WHAT TO WORK ON - Return only the lines from the one containing "orthorhombic germanium selenide, isolated" to the end of the entries below, exactly as written, both ends included.

SUPPLIED DATA -
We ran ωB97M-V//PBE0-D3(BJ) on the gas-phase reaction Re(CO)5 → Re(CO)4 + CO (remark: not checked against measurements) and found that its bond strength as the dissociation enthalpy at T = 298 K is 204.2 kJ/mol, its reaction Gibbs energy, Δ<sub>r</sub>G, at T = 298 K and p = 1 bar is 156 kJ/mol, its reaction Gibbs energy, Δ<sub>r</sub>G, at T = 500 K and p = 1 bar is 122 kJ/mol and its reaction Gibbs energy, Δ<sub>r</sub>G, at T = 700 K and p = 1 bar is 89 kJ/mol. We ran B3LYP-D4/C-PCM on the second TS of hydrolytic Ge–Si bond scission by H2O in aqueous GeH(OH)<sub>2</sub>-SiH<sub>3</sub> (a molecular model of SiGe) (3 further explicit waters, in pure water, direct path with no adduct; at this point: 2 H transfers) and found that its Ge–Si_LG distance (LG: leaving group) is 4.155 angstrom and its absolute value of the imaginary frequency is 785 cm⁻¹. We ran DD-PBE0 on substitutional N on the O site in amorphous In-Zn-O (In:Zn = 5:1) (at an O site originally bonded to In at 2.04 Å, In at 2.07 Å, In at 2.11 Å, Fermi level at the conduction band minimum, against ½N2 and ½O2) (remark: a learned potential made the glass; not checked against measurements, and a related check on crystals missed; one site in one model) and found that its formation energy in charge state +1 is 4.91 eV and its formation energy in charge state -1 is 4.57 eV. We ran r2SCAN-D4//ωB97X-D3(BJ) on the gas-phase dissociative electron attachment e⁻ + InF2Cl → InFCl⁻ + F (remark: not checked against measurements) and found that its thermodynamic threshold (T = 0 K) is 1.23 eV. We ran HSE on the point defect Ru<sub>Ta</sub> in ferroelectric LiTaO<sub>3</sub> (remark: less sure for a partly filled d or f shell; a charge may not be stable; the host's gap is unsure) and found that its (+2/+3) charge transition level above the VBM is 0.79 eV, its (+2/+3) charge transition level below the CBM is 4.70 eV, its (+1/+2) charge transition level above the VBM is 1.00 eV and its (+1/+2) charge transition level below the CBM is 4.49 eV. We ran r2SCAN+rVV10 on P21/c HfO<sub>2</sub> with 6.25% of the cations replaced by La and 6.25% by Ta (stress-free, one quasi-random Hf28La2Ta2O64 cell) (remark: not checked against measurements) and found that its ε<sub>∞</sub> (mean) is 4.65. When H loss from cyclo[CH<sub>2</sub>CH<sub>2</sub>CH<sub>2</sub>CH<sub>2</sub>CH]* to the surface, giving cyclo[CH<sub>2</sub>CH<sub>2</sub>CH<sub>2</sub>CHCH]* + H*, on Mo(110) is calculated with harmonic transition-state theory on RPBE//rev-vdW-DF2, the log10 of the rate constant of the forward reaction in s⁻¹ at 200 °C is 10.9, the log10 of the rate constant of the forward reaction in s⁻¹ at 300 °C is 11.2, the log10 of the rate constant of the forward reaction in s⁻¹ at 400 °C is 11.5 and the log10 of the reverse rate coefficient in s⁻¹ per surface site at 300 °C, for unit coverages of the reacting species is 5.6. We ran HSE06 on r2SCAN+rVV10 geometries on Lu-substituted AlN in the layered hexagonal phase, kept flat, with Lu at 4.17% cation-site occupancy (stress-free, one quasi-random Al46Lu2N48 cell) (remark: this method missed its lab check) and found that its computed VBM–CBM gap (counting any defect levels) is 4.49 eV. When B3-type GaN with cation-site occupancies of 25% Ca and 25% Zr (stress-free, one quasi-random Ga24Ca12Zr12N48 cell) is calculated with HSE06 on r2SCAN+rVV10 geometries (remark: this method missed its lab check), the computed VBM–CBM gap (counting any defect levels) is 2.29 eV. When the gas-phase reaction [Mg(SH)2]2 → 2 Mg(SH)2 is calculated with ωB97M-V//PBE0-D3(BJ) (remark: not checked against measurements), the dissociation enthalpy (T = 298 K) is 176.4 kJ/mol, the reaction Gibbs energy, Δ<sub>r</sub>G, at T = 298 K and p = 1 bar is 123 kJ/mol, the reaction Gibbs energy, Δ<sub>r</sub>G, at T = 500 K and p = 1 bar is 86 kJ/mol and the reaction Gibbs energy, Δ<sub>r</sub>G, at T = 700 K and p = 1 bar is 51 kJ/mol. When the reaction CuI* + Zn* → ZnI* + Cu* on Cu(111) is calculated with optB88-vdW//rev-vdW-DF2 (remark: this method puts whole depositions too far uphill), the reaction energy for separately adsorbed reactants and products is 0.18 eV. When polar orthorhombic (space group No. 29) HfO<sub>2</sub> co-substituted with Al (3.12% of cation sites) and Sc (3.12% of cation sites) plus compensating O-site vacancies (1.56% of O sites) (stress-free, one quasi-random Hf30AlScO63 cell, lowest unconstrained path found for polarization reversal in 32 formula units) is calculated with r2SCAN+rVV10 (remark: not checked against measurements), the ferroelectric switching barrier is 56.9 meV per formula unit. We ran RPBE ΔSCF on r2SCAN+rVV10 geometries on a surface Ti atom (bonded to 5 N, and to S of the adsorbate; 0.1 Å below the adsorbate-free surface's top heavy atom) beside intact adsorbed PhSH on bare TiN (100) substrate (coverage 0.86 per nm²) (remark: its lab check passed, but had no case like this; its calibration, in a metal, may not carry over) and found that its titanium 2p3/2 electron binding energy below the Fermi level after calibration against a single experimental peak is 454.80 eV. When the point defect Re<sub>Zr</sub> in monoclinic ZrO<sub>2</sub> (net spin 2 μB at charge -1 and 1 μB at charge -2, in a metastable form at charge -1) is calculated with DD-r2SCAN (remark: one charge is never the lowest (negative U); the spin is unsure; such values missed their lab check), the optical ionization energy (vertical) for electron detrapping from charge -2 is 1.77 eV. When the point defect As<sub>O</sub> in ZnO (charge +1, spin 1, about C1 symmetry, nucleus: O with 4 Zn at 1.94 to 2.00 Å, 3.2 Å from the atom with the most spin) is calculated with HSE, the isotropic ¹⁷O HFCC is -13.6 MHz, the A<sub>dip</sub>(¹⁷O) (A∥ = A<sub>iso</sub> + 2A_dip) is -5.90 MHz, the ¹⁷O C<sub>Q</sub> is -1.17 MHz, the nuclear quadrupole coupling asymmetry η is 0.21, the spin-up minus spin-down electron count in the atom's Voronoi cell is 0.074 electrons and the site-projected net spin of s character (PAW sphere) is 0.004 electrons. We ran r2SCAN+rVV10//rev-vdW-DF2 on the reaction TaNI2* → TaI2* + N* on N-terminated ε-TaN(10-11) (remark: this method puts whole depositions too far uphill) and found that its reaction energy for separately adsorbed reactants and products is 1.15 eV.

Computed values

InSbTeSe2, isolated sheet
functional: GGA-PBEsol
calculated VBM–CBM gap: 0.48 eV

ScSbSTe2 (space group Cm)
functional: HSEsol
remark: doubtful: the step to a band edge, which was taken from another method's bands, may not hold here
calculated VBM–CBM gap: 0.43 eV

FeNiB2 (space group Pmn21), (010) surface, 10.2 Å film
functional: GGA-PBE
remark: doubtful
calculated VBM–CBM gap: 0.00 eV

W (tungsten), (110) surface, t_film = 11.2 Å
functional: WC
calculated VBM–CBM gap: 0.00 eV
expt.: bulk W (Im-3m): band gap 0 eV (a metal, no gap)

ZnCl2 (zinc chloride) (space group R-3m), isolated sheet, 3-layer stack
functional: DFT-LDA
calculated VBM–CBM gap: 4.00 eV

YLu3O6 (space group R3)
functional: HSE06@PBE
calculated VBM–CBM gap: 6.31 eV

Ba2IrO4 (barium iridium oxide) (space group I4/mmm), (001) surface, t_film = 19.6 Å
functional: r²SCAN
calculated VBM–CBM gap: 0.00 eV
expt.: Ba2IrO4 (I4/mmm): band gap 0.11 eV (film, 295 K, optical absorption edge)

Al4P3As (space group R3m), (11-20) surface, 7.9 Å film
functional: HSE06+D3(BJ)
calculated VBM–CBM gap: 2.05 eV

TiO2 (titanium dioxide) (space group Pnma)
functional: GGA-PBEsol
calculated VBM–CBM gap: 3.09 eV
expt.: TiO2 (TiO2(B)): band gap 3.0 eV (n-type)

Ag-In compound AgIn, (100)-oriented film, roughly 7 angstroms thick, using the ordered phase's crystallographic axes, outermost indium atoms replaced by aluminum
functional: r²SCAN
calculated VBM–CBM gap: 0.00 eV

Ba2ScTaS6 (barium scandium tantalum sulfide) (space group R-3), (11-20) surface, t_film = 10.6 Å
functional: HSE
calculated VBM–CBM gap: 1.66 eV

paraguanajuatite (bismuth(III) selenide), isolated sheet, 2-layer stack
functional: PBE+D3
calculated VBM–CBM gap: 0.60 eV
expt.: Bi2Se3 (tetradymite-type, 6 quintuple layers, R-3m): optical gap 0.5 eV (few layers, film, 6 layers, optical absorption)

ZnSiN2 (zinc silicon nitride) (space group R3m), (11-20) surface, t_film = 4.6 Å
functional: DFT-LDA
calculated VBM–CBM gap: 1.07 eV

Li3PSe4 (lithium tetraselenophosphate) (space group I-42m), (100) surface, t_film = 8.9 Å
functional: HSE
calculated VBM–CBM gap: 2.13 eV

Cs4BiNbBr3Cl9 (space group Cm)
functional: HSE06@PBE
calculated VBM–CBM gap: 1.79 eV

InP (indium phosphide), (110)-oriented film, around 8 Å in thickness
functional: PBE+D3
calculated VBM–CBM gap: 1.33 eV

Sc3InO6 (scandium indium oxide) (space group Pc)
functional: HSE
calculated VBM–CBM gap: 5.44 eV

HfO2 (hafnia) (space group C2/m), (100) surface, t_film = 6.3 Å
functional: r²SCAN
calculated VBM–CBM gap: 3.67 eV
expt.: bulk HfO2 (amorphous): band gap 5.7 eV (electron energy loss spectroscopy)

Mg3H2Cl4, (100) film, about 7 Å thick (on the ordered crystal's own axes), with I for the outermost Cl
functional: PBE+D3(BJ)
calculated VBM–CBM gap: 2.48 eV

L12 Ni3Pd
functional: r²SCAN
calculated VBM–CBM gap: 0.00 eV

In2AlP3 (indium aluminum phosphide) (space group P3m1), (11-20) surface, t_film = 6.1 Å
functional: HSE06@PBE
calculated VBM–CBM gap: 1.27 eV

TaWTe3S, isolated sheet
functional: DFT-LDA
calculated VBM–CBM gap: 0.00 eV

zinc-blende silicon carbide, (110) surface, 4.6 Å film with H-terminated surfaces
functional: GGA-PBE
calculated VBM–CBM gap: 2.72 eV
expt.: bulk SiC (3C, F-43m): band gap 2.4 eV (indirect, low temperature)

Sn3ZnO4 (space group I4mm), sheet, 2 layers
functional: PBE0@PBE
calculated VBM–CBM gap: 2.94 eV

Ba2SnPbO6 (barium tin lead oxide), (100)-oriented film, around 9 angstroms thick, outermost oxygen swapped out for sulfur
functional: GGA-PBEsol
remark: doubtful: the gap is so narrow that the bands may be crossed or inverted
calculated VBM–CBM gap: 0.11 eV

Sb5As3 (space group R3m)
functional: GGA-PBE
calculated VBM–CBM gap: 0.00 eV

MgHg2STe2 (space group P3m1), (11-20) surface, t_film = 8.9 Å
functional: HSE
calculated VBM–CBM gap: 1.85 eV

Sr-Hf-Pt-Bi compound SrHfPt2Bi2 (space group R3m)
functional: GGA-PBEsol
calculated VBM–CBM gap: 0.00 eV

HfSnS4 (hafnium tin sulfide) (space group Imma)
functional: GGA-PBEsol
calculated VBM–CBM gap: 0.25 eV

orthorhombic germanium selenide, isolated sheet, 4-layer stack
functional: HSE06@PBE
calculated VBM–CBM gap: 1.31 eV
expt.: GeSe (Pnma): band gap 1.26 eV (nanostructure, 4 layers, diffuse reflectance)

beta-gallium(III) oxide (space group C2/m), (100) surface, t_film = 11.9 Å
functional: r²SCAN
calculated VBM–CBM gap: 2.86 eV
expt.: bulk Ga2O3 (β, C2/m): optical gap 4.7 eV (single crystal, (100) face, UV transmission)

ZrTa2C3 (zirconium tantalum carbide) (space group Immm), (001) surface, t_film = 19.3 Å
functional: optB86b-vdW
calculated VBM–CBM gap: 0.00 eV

SOLUTION -
orthorhombic germanium selenide, isolated sheet, 4-layer stack
functional: HSE06@PBE
calculated VBM–CBM gap: 1.31 eV
expt.: GeSe (Pnma): band gap 1.26 eV (nanostructure, 4 layers, diffuse reflectance)

beta-gallium(III) oxide (space group C2/m), (100) surface, t_film = 11.9 Å
functional: r²SCAN
calculated VBM–CBM gap: 2.86 eV
expt.: bulk Ga2O3 (β, C2/m): optical gap 4.7 eV (single crystal, (100) face, UV transmission)

ZrTa2C3 (zirconium tantalum carbide) (space group Immm), (001) surface, t_film = 19.3 Å
functional: optB86b-vdW
calculated VBM–CBM gap: 0.00 eV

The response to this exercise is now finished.